Language
We will discuss some general semantics through patterns of miscommunication and their contributing factors.Bypassing
Bypassing occurs when the sender and receiver of a message fail to meet each other with meanings. There are two varieties of bypassing: Same Word--Different Things and Different Words--Same Thing. An important contributing factor to bypassing includes our assumption of mono-usage. Words can be interpreted differently due to context, tone, inflection, and a multitude of other factors. To assume the words we use only have one use would be neglecting all other possible definitions the word has in other contexts. This also leads to another factor of bypassing: actor/perceiver differences. As the very definition of "bypassing" states, different people have different definitions for the same words...or different words mean the same thing.

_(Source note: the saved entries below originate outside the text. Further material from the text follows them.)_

crystal, symmetry, theory, result
Cd₂SbAt, I4̄2d, r2SCAN+rVV10, 4d-projected electron count per Cd site in the occupied bands 10; occupied Cd 4d band center relative to the valence band maximum -8.37 eV; 5s-projected electron count per Sb site in the occupied bands 1.8; occupied Sb 5s band center relative to the valence band maximum -8.57 eV; 5p-projected electron count per Sb site in the occupied bands 4.5; occupied Sb 5p band center relative to the valence band maximum -1.38 eV
HfTiMoRh, F4̄3m, DFT-r2SCAN, "4d-projected electron count per Rh site in the occupied bands 8.2; rhodium 4d band centre (filled states only, Fermi level at zero) -2.99 eV"
K₃CeNp₂S₆, C2/m, r2SCAN+rVV10, 5f-projected electron count per Np site in the occupied bands 4.2; occupied Np 5f band center relative to the valence band maximum -0.87 eV; 3p-projected electron count per S site in the occupied bands 4.8; occupied S 3p band center relative to the valence band maximum -3.32 eV
Hf₃Ru₅B₂, P4/mbm, DFT-r2SCAN, "5d-projected electron count per Hf site in the occupied bands 2.8; hafnium 5d band centre (filled states only, Fermi level at zero) -2.47 eV; 4d-projected electron count per Ru site in the occupied bands 7.3; ruthenium 4d band centre (filled states only, Fermi level at zero) -2.49 eV; 2p-projected electron count per B site in the occupied bands 2.4; boron 2p band centre (filled states only, Fermi level at zero) -4.01 eV"
Ta₂IrGa₃, P6₃/mmc, DFT-r2SCAN, "5d-projected electron count per Ta site in the occupied bands 4.0; tantalum 5d band centre (filled states only, Fermi level at zero) -2.25 eV; 5d-projected electron count per Ir site in the occupied bands 8.0; iridium 5d band centre (filled states only, Fermi level at zero) -3.50 eV; 4s-projected electron count per Ga site in the occupied bands 0.9; gallium 4s band centre (filled states only, Fermi level at zero) -8.15 eV"
RbGeCl₃, P2₁/m, r2SCAN+rVV10, 4p-projected electron count per Rb site in the occupied bands 6.0; occupied Rb 4p band center relative to the valence band maximum -9.15 eV; 4s-projected electron count per Ge site in the occupied bands 1.8; occupied Ge 4s band center relative to the valence band maximum -5.29 eV; 4p-projected electron count per Ge site in the occupied bands 1.8; 3p-projected electron count per Cl site in the occupied bands 5.5
BaMgAgGe₂, I4̄m2, DFT-r2SCAN, "5p-projected electron count per Ba site in the occupied bands 6.0; barium 5p band centre (filled states only, Fermi level at zero) -13.47 eV; 4d-projected electron count per Ag site in the occupied bands 9.8; silver 4d band centre (filled states only, Fermi level at zero) -4.89 eV; 4s-projected electron count per Ge site in the occupied bands 1.6; germanium 4s band centre (filled states only, Fermi level at zero) -8.36 eV"
TaNb₃W₂Mo₆, Immm, DFT-r2SCAN, "4d-projected electron count per Mo site in the occupied bands 5.2; molybdenum 4d band centre (filled states only, Fermi level at zero) -2.42 eV"
KBiP₄O₁₂, P2₁/c, DFT-r2SCAN, 3p-projected electron count per K site in the occupied bands 6.0; occupied K 3p band center relative to the valence band maximum -11.15 eV; 6s-projected electron count per Bi site in the occupied bands 1.9; occupied Bi 6s band center relative to the valence band maximum -7.16 eV; 6p-projected electron count per Bi site in the occupied bands 1.1; occupied Bi 6p band center relative to the valence band maximum -4.81 eV
C24H20Br2N2O4, P-1, r2SCAN+rVV10, 2p-projected electron count per N site in the occupied bands 3.3; occupied N 2p band center relative to the valence band maximum -3.06 eV; 4p-projected electron count per Br site in the occupied bands 5.0; occupied Br 4p band center relative to the valence band maximum -2.11 eV
Zr₅MoZn₄, P4/mmm, DFT-r2SCAN, "4d-projected electron count per Zr site in the occupied bands 3.4; zirconium 4d band centre (filled states only, Fermi level at zero) -1.62 eV; 4d-projected electron count per Mo site in the occupied bands 5.5; molybdenum 4d band centre (filled states only, Fermi level at zero) -1.51 eV; 3d-projected electron count per Zn site in the occupied bands 9.9; zinc 3d band centre (filled states only, Fermi level at zero) -7.18 eV"
YbVO3, P-1, r2SCAN+U, "5d-projected electron count per Yb site in the occupied bands 1.0; ytterbium 5d band centre (filled states only, Fermi level at zero) -5.22 eV; 4f-projected electron count per Yb site in the occupied bands 13.3; ytterbium 4f band centre (filled states only, Fermi level at zero) -1.41 eV; 3d-projected electron count per V site in the occupied bands 3.1; vanadium 3d band centre (filled states only, Fermi level at zero) -3.40 eV"
Ca₃Ir₄Si₄, I4̄3m, DFT-r2SCAN, "5d-projected electron count per Ir site in the occupied bands 8.3; iridium 5d band centre (filled states only, Fermi level at zero) -3.31 eV; 3p-projected electron count per Si site in the occupied bands 3.1; silicon 3p band centre (filled states only, Fermi level at zero) -3.68 eV"
Na₂LaInI₆, R3, r2SCAN+rVV10, 5d-projected electron count per La site in the occupied bands 1.7; 4f-projected electron count per La site in the occupied bands 0.2; occupied La 4f band center relative to the valence band maximum -1.50 eV; 5s-projected electron count per In site in the occupied bands 1.9; occupied In 5s band center relative to the valence band maximum -2.56 eV; 5p-projected electron count per In site in the occupied bands 1.0
SrIn2Ga, Amm2, DFT-r2SCAN, "5s-projected electron count per In site in the occupied bands 1.2; indium 5s band centre (filled states only, Fermi level at zero) -5.66 eV; 5p-projected electron count per In site in the occupied bands 2.2; indium 5p band centre (filled states only, Fermi level at zero) -2.94 eV; 4s-projected electron count per Ga site in the occupied bands 1.3; gallium 4s band centre (filled states only, Fermi level at zero) -6.00 eV"
CaLaCuSe₃, Pnma, r2SCAN+rVV10, 5d-projected electron count per La site in the occupied bands 1.9; 4f-projected electron count per La site in the occupied bands 0.2; occupied La 4f band center relative to the valence band maximum -1.70 eV; 3d-projected electron count per Cu site in the occupied bands 9.7; occupied Cu 3d band center relative to the valence band maximum -2.11 eV; 4p-projected electron count per Se site in the occupied bands 4.9
RhSbP, P21/c, DFT-r2SCAN, 3p-projected electron count per P site in the occupied bands 3.5; occupied P 3p band center relative to the valence band maximum -3.84 eV
Y₂CuSe, Cmcm, DFT-r2SCAN, "4d-projected electron count per Y site in the occupied bands 2.1; yttrium 4d band centre (filled states only, Fermi level at zero) -2.45 eV; 3d-projected electron count per Cu site in the occupied bands 9.7; copper 3d band centre (filled states only, Fermi level at zero) -3.16 eV; 4p-projected electron count per Se site in the occupied bands 4.6; selenium 4p band centre (filled states only, Fermi level at zero) -4.87 eV"
hexagonal close-packed Rh, -, DFT-r2SCAN, "4d-projected electron count per Rh site in the occupied bands 8.1; rhodium 4d band centre (filled states only, Fermi level at zero) -3.23 eV"
Nd₃OsO₇, Cmcm, DFT-r2SCAN, 5d-projected electron count per Nd site in the occupied bands 1.2; occupied Nd 5d band center relative to the valence band maximum -3.32 eV; 5d-projected electron count per Os site in the occupied bands 5.3; occupied Os 5d band center relative to the valence band maximum -4.23 eV; 2p-projected electron count per O site in the occupied bands 4.9; occupied O 2p band center relative to the valence band maximum -3.05 eV
Y₃IrPdAgIn₃, P6̄, DFT-r2SCAN, "4d-projected electron count per Ag site in the occupied bands 9.7; silver 4d band centre (filled states only, Fermi level at zero) -5.55 eV; 5s-projected electron count per In site in the occupied bands 1.2; indium 5s band centre (filled states only, Fermi level at zero) -5.87 eV; 5p-projected electron count per In site in the occupied bands 2.3; indium 5p band centre (filled states only, Fermi level at zero) -2.44 eV"
CsLuP₂O₇, P2₁/c, DFT-r2SCAN, 5p-projected electron count per Cs site in the occupied bands 6.0; occupied Cs 5p band center relative to the valence band maximum -6.02 eV; 5d-projected electron count per Lu site in the occupied bands 1.2; occupied Lu 5d band center relative to the valence band maximum -3.50 eV; 4f-projected electron count per Lu site in the occupied bands 14; occupied Lu 4f band center relative to the valence band maximum -1.33 eV
CaGeIrO₅, C2/c, DFT-r2SCAN, 2p-projected electron count per O site in the occupied bands 5.0; occupied O 2p band center relative to the valence band maximum -4.37 eV
CrMnRu, Imma, DFT-r2SCAN, "3d-projected electron count per Cr site in the occupied bands 5.1; chromium 3d band centre (filled states only, Fermi level at zero) -2.62 eV; 3d-projected electron count per Mn site in the occupied bands 5.8; manganese 3d band centre (filled states only, Fermi level at zero) -2.65 eV; 4d-projected electron count per Ru site in the occupied bands 7.3; ruthenium 4d band centre (filled states only, Fermi level at zero) -2.82 eV"
CsCeP₂S₆, P2₁/c, r2SCAN+rVV10, 5p-projected electron count per Cs site in the occupied bands 6.0; occupied Cs 5p band center relative to the valence band maximum -8.18 eV; 5d-projected electron count per Ce site in the occupied bands 1.7; 4f-projected electron count per Ce site in the occupied bands 1.2; occupied Ce 4f band center relative to the valence band maximum -0.18 eV; 3p-projected electron count per P site in the occupied bands 2.9
RbSiTe₃, P1̄, r2SCAN+rVV10, 4p-projected electron count per Rb site in the occupied bands 6.0; occupied Rb 4p band center relative to the valence band maximum -11.10 eV; 3p-projected electron count per Si site in the occupied bands 2.5; 5s-projected electron count per Te site in the occupied bands 1.8; occupied Te 5s band center relative to the valence band maximum -10.56 eV; 5p-projected electron count per Te site in the occupied bands 4.4
ZrFePt₂, P4/mmm, DFT-r2SCAN, "4d-projected electron count per Zr site in the occupied bands 3.1; zirconium 4d band centre (filled states only, Fermi level at zero) -3.59 eV; 3d-projected electron count per Fe site in the occupied bands 6.7; iron 3d band centre (filled states only, Fermi level at zero) -2.80 eV; 5d-projected electron count per Pt site in the occupied bands 8.9; platinum 5d band centre (filled states only, Fermi level at zero) -4.27 eV"
CrTa2O5N, Cmmm, r2SCAN+U, 3d-projected electron count per Cr site in the occupied bands 4.1; occupied Cr 3d band center relative to the valence band maximum -2.46 eV; 5d-projected electron count per Ta site in the occupied bands 2.3; occupied Ta 5d band center relative to the valence band maximum -4.56 eV; 2p-projected electron count per O site in the occupied bands 4.9; occupied O 2p band center relative to the valence band maximum -3.82 eV
KUPuBr₆, P3̄1c, r2SCAN+U, 3p-projected electron count per K site in the occupied bands 6.0; occupied K 3p band center relative to the valence band maximum -15.66 eV; 6d-projected electron count per U site in the occupied bands 1.5; 5f-projected electron count per U site in the occupied bands 3.2; occupied U 5f band center relative to the valence band maximum -1.53 eV; 6d-projected electron count per Pu site in the occupied bands 1.2
Nd3TaO7, Cmcm, DFT-r2SCAN, 5d-projected electron count per Nd site in the occupied bands 1.2; occupied Nd 5d band center relative to the valence band maximum -2.33 eV; 5d-projected electron count per Ta site in the occupied bands 2.3; occupied Ta 5d band center relative to the valence band maximum -3.74 eV; 2p-projected electron count per O site in the occupied bands 4.9; occupied O 2p band center relative to the valence band maximum -1.92 eV
Ir₅Zn₂SiB₂, P4/mbm, DFT-r2SCAN, "2p-projected electron count per B site in the occupied bands 2.6; boron 2p band centre (filled states only, Fermi level at zero) -5.94 eV"
CaLa₆Rh₄, P1, DFT-r2SCAN, "5d-projected electron count per La site in the occupied bands 2.2; lanthanum 5d band centre (filled states only, Fermi level at zero) -1.88 eV; 4f-projected electron count per La site in the occupied bands 0.2; lanthanum 4f band centre (filled states only, Fermi level at zero) -1.99 eV; 4d-projected electron count per Rh site in the occupied bands 8.3; rhodium 4d band centre (filled states only, Fermi level at zero) -2.59 eV"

Computed values

When TiMn$_{3}$MgO$_{8}$ (No. 8) is calculated with r²SCAN+U, the energy of formation is -2.4 eV/atom.
When ZnCu$_{4}$Si (No. 63) is calculated with r2SCAN, the unscreened plasma energy of free electrons is 6.86 eV, the least unscreened plasma energy over polarisations is 5.84 eV, the lowest plasmon is 15.73 eV, the plasmonic quality −ε1/ε2 at 633 nm is 1.1, the sunlight absorbed by an opaque piece is 24 % and the daylight through a 10 nm film is 31 %.
When BiInPd$_{2}$ (No. 57) is calculated with r2SCAN, the resistivity times mean free path along worst axis is 18.1 ×10⁻¹⁶ Ω m².
We ran r²SCAN+rVV10 on C$_{11}$H$_{12}$N$_{2}$O$_{2}$ (No. 4) and found that its distance to the next valence band is 0.00 eV.
When vanadium(V) oxyfluoride (No. 19) is calculated with r²SCAN+rVV10, the electron mass (along a) is 14 m_e, the electron mass (along b) is 25 m_e and the electron mass (along c) is 31 m_e.
When Cd$_{2}$CuAgF$_{8}$ (No. 2) is calculated with r²SCAN+U, the site moments (Ag) is 0.58 μB and the site moments (Cu) is -0.79 μB.
When Sr4MgFe3O12 (Im-3m) is calculated with r²SCAN+U (remark: metallic, and in good metals electrons carry most of the heat), the bulk over shear modulus is 1.55, the longitudinal sound speed is 7.03 km/s, the transverse sound speed is 4.14 km/s, the mean sound speed is 4.58 km/s, the Debye temperature is 605 K and the minimum lattice thermal conductivity is 1.7 W/(m K).
When PdRhFe$_{4}$ (No. 216) is calculated with r2SCAN, the colour CIELAB (L*) is 79, the colour CIELAB (a*) is 3, the colour CIELAB (b*) is -4 and the colour CIELAB (C*) is 5.
We ran r2SCAN on RhGeSe (No. 4) and found that its mean Bader charge (Rh) is -0.17 e, its mean Bader charge (Ge) is 0.51 e and its mean Bader charge (Se) is -0.33 e.
When AuPd$_{2}$RhSc$_{4}$ (No. 166) is calculated with r2SCAN, the width of hyperbolic range is 0.00 eV and the mean interband ε2 from 800 to 2500 nm is 21.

Anger falls victim to bypassing just as easily as words do. While you may believe your actions were justifiable, an observor may feel like you were too deviant with your anger. Other employees may feel you did not show enough anger. Claiming that you were calm in a situation while other people say you were out-of-line is a clear indication of bypassing.
Allness
Allness arises from our assumption that we can know everything and say all important aspects of a particular subject. Some of the contributing factors to allness include some common modes of allness. One of these modes refers to our habit of abstracting certain details and treating those select details as everything necessary to know about the subject. We succumb to allness through the contributing factor of allowing the disliked parts of a subject represent the whole subject.
We use allness to describe anger all the time. This is a direct allusion to limiting our choice of dog breeds between bulldogs and poodles. Because our abstraction of events only selects few details, we generally assume we have full knowledge of what anger is and how to use it. We believe that anger is negative, and no other forms exist; you are either angry or you are not.
Polarization
Polarization is a differentiation failure where we confuse contraries for contradictories. A contrary is any subject or term that has middle ground and cannot be described by "either/or" statements. A contradictory is a much rarer case since it can use "either/or" in the instance of any one subject where one must occur, but both cannot. This is the most prevalent miscommunication pattern to anger. Contributing factors to polarization are neglect of middle ground, conditioning, expediancy, and grammatical form.
Since polarization has such a strong hold on anger, it is no wonder that all contributing factors affect the image of anger use. We generally use the same gramatical form for contradictories (either/or) to describe a person using anger. Neglecting the middle ground, or ignoring the space between "angry" and "calm", constructs the idea of anger only being used by people who are out-of-line. This immediately leads to expediency, since it is easier to group angry people together than to separate them into all of the other possible classifications.